With hindsight of the 2020 election cycle and its aftermath, two points Doctorow made in the presentation stand out most vividly. The first is the link between market power and the devaluing of expert opinion that is a necessary forerunner of disinformation. The argument is that “monopolies turn truth-seeking operations [such as parliamentary committee hearings, expert testimony in court, and so forth] into auctions” (where the deepest pockets buy the most favorable advice), thereby completely discrediting their information content for the general public. The second point is that most all of the grievances currently voiced about Section 230 (the liability shield for online publishers of third-party materials) are at some level grievances about monopoly power.

Addiction vs. dependency

A long, powerful essay in The Baffler about the new antitrust actions against Big Tech in the US and the parallels being drawn with the tobacco trials of the 1990s. I agree with its core claim, that equating the problem Big Tech poses with a personal addiction one (a position promoted inter alios by the documentary The Social Dilemma) minimizes the issue of economic dependency and the power it confers on the gatekeepers of key digital infrastructure. I have argued previously that this is at the heart of popular mistrust of the big platforms. However, the pursuit of the tech giants in court risks to be hobbled because of the lasting effect of neoliberal thought on antitrust architecture in US jurisprudence and regulation. Concentrating on consumer prices in the short run risks missing the very real ways in which tech companies can exert systemic social power. In their quest to rein in Big Tech, US lawmakers and attorneys will be confronted with much deeper and more systemic political economy issues. It is unclear they will be able to win this general philosophical argument against such powerful special interests.

Babies and bathwater

Just attended an EFF-run ‘Fireside Chat’ with US Senator Ron Wyden (D-OR) on Section 230. As one of the original drafters of the legislation, the Senator was eager to point out the core values it was meant to shield from legal challenge, permitting the full deployment of constitutionally-protected speech online without imposing an undue burden of liability on those hosting such speech.
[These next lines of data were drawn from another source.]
{"formula": "TiF2Br2", "sg": "Cmmm", "xc": "MACE-MPA-0+D3(BJ) (machine-learned potential)", "remark": "without LO-TO splitting", "top zone-centre optical mode [cm⁻¹]": 353}
{"formula": "TiGeO4", "sg": "Cmmm", "case": "5 GPa", "xc": "PBEsol", "remark": "without LO-TO splitting", "top zone-centre optical mode [cm⁻¹]": 825}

DFT results

Calculations on AgMn(CO3)2 in P-1 with r²SCAN+U yield a mass per unit volume of 4.30 g cm⁻³ and an E_hull (compound itself excluded from the hull) of -3 meV/atom. With r²SCAN, we obtain for NiAs2O6 in P-31m a site magnetic moment (max.) of 1.71 μB, a saturation magnetic polarisation Js of 0.00 T and an energy advantage of parallel spin alignment over the best alternative arrangement of -11 meV per magnetic atom. When it is measured, the ordered moment is 2.11 μB (for Ni). With PBE, we obtain for NaAlI4 in P-42c a net spin moment of 0.00 μB/atom. With PBE, we obtain for ZnBe2Cl6 in Fdd2 a mass per unit volume of 2.01 g cm⁻³, an E_hull (compound itself excluded from the hull) of 8 meV/atom and a cohesive energy of 3.28 eV per atom. Calculations on PtTe2Br6 in P-1 with HSE06 yield a theoretical minimum direct energy gap of 2.11 eV. Calculations on Rb2FeCl6 in I4/mmm with PBE yield a net spin moment of 0.22 μB/atom. With PBE, we obtain for Ni2Rh in Immm an E_f of 0.03 eV per atom. Calculations on SeOF2 in Ama2 with r²SCAN yield an atomic volume of 16.9 Å³ per atom. As measured, SeOF2 (Pca21) has a volume of 16.44 Å³/atom (diffraction). With LDA, we obtain for Er5C2N2 in C2/m a mass per unit volume of 10.31 g cm⁻³ and a DOS at EF of 0.57 per eV per atom. Calculations on ordered GeSe0.5S0.5 in P21/m with vdW-DF3-opt2 yield an atomic volume of 22.1 Å³ per atom. With r²SCAN+U, we obtain for satterlyite (Fe2(PO4)(OH)) a mass per unit volume of 3.93 g cm⁻³ and an E_hull (compound itself excluded from the hull) of -12 meV/atom. With r²SCAN, we obtain for TiPtGa in P63/mmc (treated as non-magnetic) an atomic volume of 15.4 Å³ per atom. With PBEsol, we obtain for Ca7Ru3 in P63mc a net spin moment of 0.00 μB/atom. Calculations on Mn2OSe in P-4m2 with r²SCAN+rVV10 yield a mass per unit volume of 5.04 g cm⁻³, an E_hull (compound itself excluded from the hull) of 43 meV/atom and a cohesive energy of 4.50 eV per atom. With r²SCAN, we obtain for Tl2OsF6 in C2/m a mass per unit volume of 7.99 g cm⁻³, an E_hull (compound itself excluded from the hull) of 5 meV/atom and a cohesive energy of 3.94 eV per atom. Calculations on AlAsO4 in Pbcn with r²SCAN yield an E_f of -2.03 eV per atom. Measurements on AlAsO4 (P3121) find a formation enthalpy of -1431.1 kJ/mol, or -2.4721 eV/atom (298.15 K).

DFT results

Within hybrid DFT (HSE06), Ba₆Si₂OS (R-3) is found to have a calculated E_g of 1.1 eV.
Within HSE06+D3, Cu₅K₃Te₄ (P-3m1) is found to have a calculated E_g of 1.1 eV.
Within hybrid DFT (HSE06), RuCu₂O₅ (P1) is found to have a calculated E_g of 1.6 eV.
Within r²SCANh, Mn₅Mg₆Li₂₁N₂₀ (P1) is found to have a calculated E_g of 0.4 eV.
Within r²SCAN+U, VNi₃O₅ (P2/m) is found to have a calculated E_g of 1.5 eV.
SnZnK₂ (Cmcm) was studied in hybrid DFT (HSE06), where its calculated E_g equals 0.6 eV.
Within HSE06+D3, MgCrC₂O₆ (P-1) is found to have a calculated E_g of 3.8 eV.
TiHfLa₃LiO₉ (P3c1) was studied in hybrid DFT (HSE06), where its calculated E_g equals 5.1 eV.
Within DFT (r2SCAN), SnInNb (P2/m) (no spin) is found to have a calculated E_g of 0.0 eV.
Within hybrid DFT (HSE06), Y2Os2O7 (Fd-3m) is found to have a calculated E_g of 1.3 eV.
Tm₂GeTe₄ (P2/c) was studied in r²SCAN+rVV10 (remark: 4f levels left out), where its calculated E_g equals 1.3 eV.
Within DFT (r2SCAN), Na15CaIn4O9F11 (R3m) is found to have a calculated E_g of 0.9 eV.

Calculated properties

Compound	Symmetry	System	Functional	Electron effective mass [electron masses]
Ga2AlPAs2	Pm	+2% biaxial strain in the (001) plane, other dimensions held	PBEsol	0.06
ordered Ge0.25Si0.75O2	C2/m	-	PBEsol	0.45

DFT results

crystal  symmetry  system  functional  remark  result
Ge₄Si₇C  P3m1  biaxial ε_∥ = -0.75%, (0001) plane  HSE06  -  calculated E_gap 0.00 eV
Co₃PdSiGe₃  Cm  biaxial ε_∥ = -0.8%, (100) plane  r²SCAN  -  longest center-to-vertex distance in the Co coordination polyhedron 2.798 Å; out-of-plane strain normal to (100) 0.952 %
Cd₂Sn₂S₃Se  Pmm2  -  PBEsol  -  V/N 29.6 Å3/atom
GaTi₂  Cmcm  under +3% shear between [001] and [100]  r²SCAN  -  strain energy E_s 4.456 meV/atom; τ 2.883 GPa
ordered Ta₀.₅Nb₀.₅S₂  Pc  -  vdW-DF-cx  doubtful: it includes the strain energy of another functional's geometry  energy difference ΔE with respect to the Pm ordered configuration 1.474 meV/atom
CoPd5  R32  -  OFR2  -  total magnetic moment per atom 0.62 μ_B/atom
Ir₂CoFe₁₃  P4/mmm  -  PBEsol  -  transverse sound velocity v_t of the polycrystalline aggregate 3.040 km/s; Debye temperature Θ_D from the average sound velocity 446.7 K
Ge₂Sn₃ZnO₆  P4mm  -  r2SCAN-L  doubtful: it includes the strain energy of another functional's geometry  enthalpy of formation -1.21 eV per atom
DFT results

Calculations on CrOF (space group Pmn21) with r²SCAN+U+rVV10 yield a ρ of 4.62 g/cm3 and a formation energy ΔEcp relative to the most competing phases of 50 meV/atom. Calculations on CoZr₇O₁₆ (space group P1) with r2SCAN yield a bulk modulus of 197 GPa. Calculations on Pd₁₆B₃ (space group C2/c) with r2SCAN yield a modulus of rigidity of 44 GPa and an E of 123 GPa. With r2SCAN, we obtain for ordered Ga₀.₇₅Al₀.₂₅Sb (space group I-42m) a ρ of 5.18 g/cm3, a formation energy ΔEcp relative to the most competing phases of 2 meV/atom and a cohesive energy per atom of 3.03 eV/atom. With r²SCAN+rVV10, we obtain for NaHf₂(AsO₄)₃ (space group R-3c) a bulk modulus of 89 GPa. Calculations on Bi₈Sb₇PO₃₂ (space group P-1) with r2SCAN yield an enthalpy of formation of -1.51 eV/atom. Calculations on MgZrBi (space group P4/nmm) with r2SCAN yield an atomic volume of 23.9 Å³ per atom. Calculations on perovskite CaZrS₃ (space group Pnma) with the Wannier-Mott model (on r²SCAN's masses and permittivity) (remark: by the Wannier-Mott model) yield a computed Eb of the optical-gap exciton of 0.04 eV. Calculations on Ba2CoTeO6 (space group C2/m) with r²SCAN+U yield an atomic volume of 14.0 Å³ per atom. With r²SCAN+rVV10, we obtain for LiIn₂PSe₂ (space group I-4m2) an atomic volume of 25.6 Å³ per atom. Calculations on a (11-26)-oriented ordered Ga₀.₅Al₀.₅Sb surface (space group R3m) with r2SCAN yield a surface energy γ of 0.70 J m-2. When KLiSe (P4/nmm) is measured, the volume is 24.62 Å³/atom (diffraction). With r2SCAN, we obtain for KLiSe (space group P4/nmm) an atomic volume of 24.4 Å³ per atom. Measurements on GdVO4 (I41/amd) find a volume of 13.63 Å³/atom (diffraction). With r2SCAN, we obtain for GdVO₄ (space group I4₁/a) an atomic volume of 12.2 Å³ per atom. With r2SCAN, we obtain for BaMg₅Tl₂ (space group Immm) an atomic volume of 27.6 Å³ per atom. With r2SCAN, we obtain for an interstitial phosphorus atom in TiPt₆Ga (space group P4/mmm) a ΔV on adding one P atom of 23.2 Å³ and a ΔM_tot of the cell on adding one P atom of 0.00 μB. Calculations on Ta₂SeS₂ (space group P2₁/m) with r2SCAN yield a bulk modulus of 88 GPa.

{"compound": "amorphous InGaZnO4 (cooled at 270 K/ps)", "system": "In atom (bonded to 5 O; 3.96 Å from the defect) at an O vacancy (charge +2; the missing O was bonded to 2 In and 1 Zn; nearest metals Zn at 2.0 Å, In at 2.5 Å, In at 2.6 Å, Zn at 2.8 Å and Zn at 3.0 Å)", "method": "HSE06 on r2SCAN geometries", "remark": "such values missed their lab check, which had only other elements; a learned potential made the glass; includes a lasting rearrangement of the glass", "quadrupole coupling C_Q of ¹¹⁵In [MHz]": -305}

First-principles data

When a gallium dopant on a cobalt site (Ga_Co) (6-fold site) in Ti₄Co₇Ge₆ (space group Im-3m) (1 out of 14) is calculated with r2SCAN, the cell length a is 7.662 Å, the average of the 6 shortest interatomic distances from the doping site is 2.507 Å and the relative change in mean atomic volume is 2.844 %.

When Ba₂SrB₂O₆ (space group R-3m) is calculated with r2SCAN, the cell length a is 5.513 Å and the c-axis length is 18.83 Å.

We ran r2SCAN on C substituting for N in Sc3GeN2 (space group P63/mmc) (1 in 12) and found that its cell length a is 3.231 Å, its c-axis length is 18.76 Å, its average of the 6 shortest interatomic distances from the doping site is 2.259 Å and its relative change in mean atomic volume is 1.052 %.

When Sn5STe4 (space group C2/m) is calculated with r2SCAN, the cell length a is 7.673 Å, the cell length b is 4.430 Å and the c-axis length is 18.17 Å.

Measurements on Sn (I4/mmm) find a = 3.182, c = 5.831 Å (diffraction). Measurements on Sn (phase not stated) find a density of 7.3 g/cm³ (293 K, higher of two allotrope values). We ran PBEsol on bct Sn (space group I4/mmm) and found that its cell length a is 3.947 Å, its c-axis length is 3.373 Å, its calculated density is 7.500 g/cc, its mean nearest-neighbor separation is 3.261 Å and its min. internuclear distance is 3.261 Å.

Experimentally, SiO2 (P41212) has a = 4.97, c = 6.94 Å (low-cristobalite). When alpha-cristobalite SiO2 (space group P41212) is calculated with r2SCAN, the cell length a is 4.990 Å and the c-axis length is 6.932 Å.

When Zn substituting for Ga in Ga4P3As (space group I-42m) (12.5% Zn) is calculated with r2SCAN, the cell length a is 5.478 Å, the c-axis length is 11.07 Å, the average of the 4 shortest interatomic distances from the doping site is 2.374 Å and the relative change in mean atomic volume is -0.410 %.

When a gallium dopant on a tin site (Ga_Sn) in La₆Sn₂NO (space group Fm-3m) (1 out of 8) is calculated with r2SCAN, the cell length a is 10.15 Å, the average of the 12 shortest interatomic distances from the doping site is 3.555 Å and the relative change in mean atomic volume is -0.319 %.

We ran r2SCAN on MgAg₂Sn (space group P4/mmm) and found that its cell length a is 4.287 Å and its c-axis length is 4.217 Å.

When In3Ga5As8 (space group R3m) is calculated with r2SCAN, the cell length a is 4.124 Å and the c-axis length is 81.11 Å.

When NaH2S2O4 (space group C2) is calculated with HSE06, the cell length a is 15.18 Å, the cell length b is 6.421 Å and the c-axis length is 5.397 Å.

We ran r2SCAN on NbWMo₂Co₁₂ (space group Imm2) and found that its cell length a is 5.073 Å, its cell length b is 8.189 Å and its c-axis length is 8.787 Å.

In experiments on BaTiO3 (Amm2), a = 3.99, b = 5.669, c = 5.682 Å (diffraction, on the paper's own axes). When BaTiO3 (space group Amm2) is calculated with r2SCAN, the cell length a is 3.963 Å, the cell length b is 5.716 Å and the c-axis length is 5.748 Å.

When Cu substituting for Nb in A15 Nb3Sn (space group Pm-3n) (1 in 24) is calculated with r2SCAN, the cell length a is 5.290 Å, the average of the 14 shortest interatomic distances from the doping site is 3.088 Å and the relative change in mean atomic volume is -0.828 %.

When V substituting for Fe in Fe (space group Fm-3m) (1 in 27) is calculated with PBEsol (remark: doubtful), the cell length a is 3.441 Å, the average of the 12 shortest interatomic distances from the doping site is 2.460 Å and the relative change in mean atomic volume is 3.213 %.

We ran r2SCAN on a zinc dopant on a silver site (Zn_Ag) (next to 9 Ag and 1 Sc) in ScAg₅ (space group P4/mmm) (1 out of 20) and found that its cell length a is 3.430 Å, its c-axis length is 9.173 Å, its average of the 10 shortest interatomic distances from the doping site is 2.844 Å and its relative change in mean atomic volume is -0.727 %.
Computed values

anatase TiO2 in I41/amd / r2SCAN+rVV10 / mean atomic volume 11 Å^3/atom; vs measured: volume 11.35 Å³/atom (298 K, diffraction)
Ga2 S1 Se1, two-dimensional structure / PET-OMAD-S (machine-learned potential) (remark: without LO-TO splitting) / maximum zone-center phonon frequency (no LO-TO splitting) 332 cm^-1
Mo2 Se3 Te1 in No. 44, +3% (010) biaxial strain / rev-vdW-DF2 / hole conductivity effective mass (directional harmonic mean) 0.909 m_0 / strain energy 21.58 meV atom⁻¹ / average in-plane stress (tensile positive) 5.180 GPa
Ag in No. 229 / PBEsol / ρ 10.69 g/cc / average distance from each atom to its closest neighbor 2.792 angstrom / lattice parameter a 3.224 angstrom / shortest interatomic distance involving Ag 2.792 angstrom; vs measured: Ag (phase not stated): density 10.5 g/cm³ (293 K, cubic)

Calculations on orthorhombic Zr2TiN in Immm, no. 71 with GGA-PBEsol yield a volume per atom of 16.5 A^3/atom.
Calculations on LiVOsPb in F-43m with PBEsol+DMFT yield a largest persistent d-electron local moment in the paramagnet of 0.095 μ_B and a largest instantaneous d-shell magnetic moment of 1.874 μ_B.
With r²SCAN, we obtain for an Ag-for-Mg substitution in tetragonal Mg2YPt9 in P4/mmm, no. 123 (substitution level 1/4) a density of states within about 0.4 eV of the Fermi energy of 0.769 states/eV per atom.
With HSE, we obtain for tetragonal CaY4Pt5 in P4/mmm, no. 123 a density of states within about 0.2 eV of the Fermi energy of 0.407 states/eV per atom.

DFT results

According to r2SCAN+rVV10, F/Cu(110) (single adatom) has a shortest interatomic distance to Cu at the equilibrium adsorption site (lowest in energy) of 1.93 Å, a perpendicular height over the clean surface's highest atom, in the most favorable site of 1.55 Å, a Bader charge at the most stable site of -0.72 e and an adatom spin moment magnitude (Hirshfeld) at the preferred adsorption site of 0.00 Bohr magnetons.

Computed values

crystal	space group	case	method	remark	result
Sc2Bi3SbTe9	P1	neutral Te-on-Sc antisite (site 2 of 2), 30-atom cell, from the pure elements	HSE06+D3(BJ)	doubtful: it includes the strain energy of another functional's geometry	formation energy 4.21 eV
Ti3Rh2In3	P-62m	-	r2SCAN	-	lattice constant a 7.276 Å; lattice constant c 3.070 Å
(11$\bar{2}$0)-oriented hexagonal MoVN$_{2}$ surface	P$\bar{6}$m2, No. 187	5.6 Å film	r2SCAN+D3(BJ)-ATM	-	work function 4.40 eV
tetragonal Ni$_{4}$La$_{2}$GeSi$_{3}$	P$\bar{4}$m2, No. 115	-	MVS	-	density of states within about 0.4 eV of the Fermi level 0.619 states/eV per atom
MnFeNi6 intermetallic [P4/mmm]
functional: PET-OMat-S (machine-learned potential)
remark: without LO-TO splitting
top zone-centre optical mode: 283 cm^-1

Ba2ZnAl intermetallic [Imm2]
functional: DFT (r2SCAN)
formation energy per atom: -0.17 eV per atom

CrRuIrGa intermetallic [R3m], uniaxially strained by +2% along [1-100]
functional: DFT (r2SCAN)
net magnetization: 0.00 Bohr magnetons per atom

Ni2Cu3 [Immm]
functional: EAM (force field)
Voigt–Reuss–Hill shear modulus: 68.12 GPa
aggregate Young's modulus Y (VRH): 174.2 GPa
ν_H: 0.279
speed of sound (longitudinal, polycrystalline): 4.987 km s⁻¹
polycrystalline transverse sound velocity: 2.762 km s⁻¹
elastic-constant Debye temperature T_D: 406.4 K

C14H22CuN4 [P-1], at 1 GPa
functional: DFT (LDA)
highest spin moment of any atom: 0.482 μ_B

carbon dioxide [Cmce]
functional: r²SCAN+D3(BJ)
cell volume per atom: 13.6 Å^3/atom
experimental value: CO2 (Pa-3): volume 14.82 Å³/atom (150 K, diffraction)

C2H6Hg2O6S2 [C2/c], at 6 GPa
functional: HSE06+D3(BJ)
average electron effective mass: 0.70 mₑ

copper silver titanium telluride (Cu3AgTiTe4) [I222], -2.4% biaxial strain in (001), no Poisson relaxation
functional: TASK
computed E_g^dir: 1.450 eV

ZrRuFeAl [F-43m]
functional: MACE-MPA-0 (machine-learned potential)
Voigt–Reuss–Hill shear modulus: 88.08 GPa
aggregate Young's modulus Y (VRH): 223.7 GPa
elastic stiffness constant C11: 286.8 GPa
elastic stiffness constant C12: 99.67 GPa
elastic stiffness constant C44: 84.60 GPa
ν_H: 0.270

Zn3InAlSe6 [R3], +1.5% biaxial strain in the (0001) plane
functional: DFT (r2SCAN)
photon energy at which the absorption coefficient reaches 10 μm⁻¹: 3.204 eV
reflectivity R(λ = 589 nm): 22.32 %
optical constant n at 589 nm: 2.784
k at 589 nm: 0.128
optical constant n at 193 nm: 2.373
k at 193 nm: 2.006

Au2PdSn4 intermetallic [R-3m]
functional: DFT (r2SCAN)
crystal density: 10.06 g cm⁻³
average nearest-neighbor distance: 2.767 Å
unit-cell edge length a: 4.432 Å
unit-cell parameter c: 28.41 Å
avg. NN distance at the Pd site (8 neighbors): 2.794 Å

CuCo5 intermetallic [Cmmm]
functional: hybrid DFT (HSE06)
remark: doubtful: the cell isn't fully relaxed
computed energy gap: 0.00 eV

C3Si [Pmma], +4.5% biaxial strain in (001), no Poisson relaxation
functional: GFN1-xTB (tight binding)
strain energy per atom: 64.02 meV atom⁻¹
half-trace of the in-plane stress tensor (compression negative): 25.18 GPa

tantalum ruthenium chromium nitride (TaRu2CrN4) [R3m]
functional: hybrid DFT (HSE06)
highest spin moment of any atom: 2.860 μ_B

Mo3Fe [Pm-3n], on the lattice of V3Fe
functional: DFT (PBEsol)
remark: doubtful: two programs disagree under PBEsol
net magnetization: 0.12 Bohr magnetons per atom

palladium platinum selenide (PdPt3Se8) [R-3]
functional: PET-OMat-S (machine-learned potential)
cell volume per atom: 20.4 Å^3/atom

The Electronic Frontier Foundation and other digital rights organizations find themselves in a complicated political position, for, having spoken out against the risks and abuses originating from Big Tech long before there was widespread public consciousness of any problem, they now have to push against a bipartisan current that has crystallized in opposition to Section 230. Even some generalist news outlets have seized on the matter, giving scant play to the values and legitimate interests the law was originally intended to safeguard.

It seems fairly clear that mainstream political discourse has been extremely superficial in considering key aspects of the problem: Section 230 has become a symbol rather than a mere tool of governance. It may also be the case that the wide bipartisan consensus on its ills is in fact illusory, simply being a placemarker for incompatible views on how to move beyond the status quo, with the most likely outcome being paralysis of any reform effort. However, the risk that the imperative to do something cause the passage of hasty measures with lasting damage is real.

In a way, the present situation is the poisoned fruit of a narrative that linked the unfettered expansion of the Big Tech giants over the past decade to the libertarian and countercultural ideals of the early internet: when the former came to be perceived as intolerable, the latter were seen at best as acceptable collateral damage. Most of the popular animus against Section 230 that politicians are attempting to channel stems from resentment at the power of social media platforms and digital gatekeepers. Therefore (and although there may well be a case for the need to curb mindless amplification of certain types of speech online), perhaps antitrust action (in Congress or in the courts) is more suitable for obtaining the results the public seeks. Comparative policymaking will also be extremely relevant, as the European Union pursues its own aggressive agenda on content moderation, permissible speech, and monopoly power.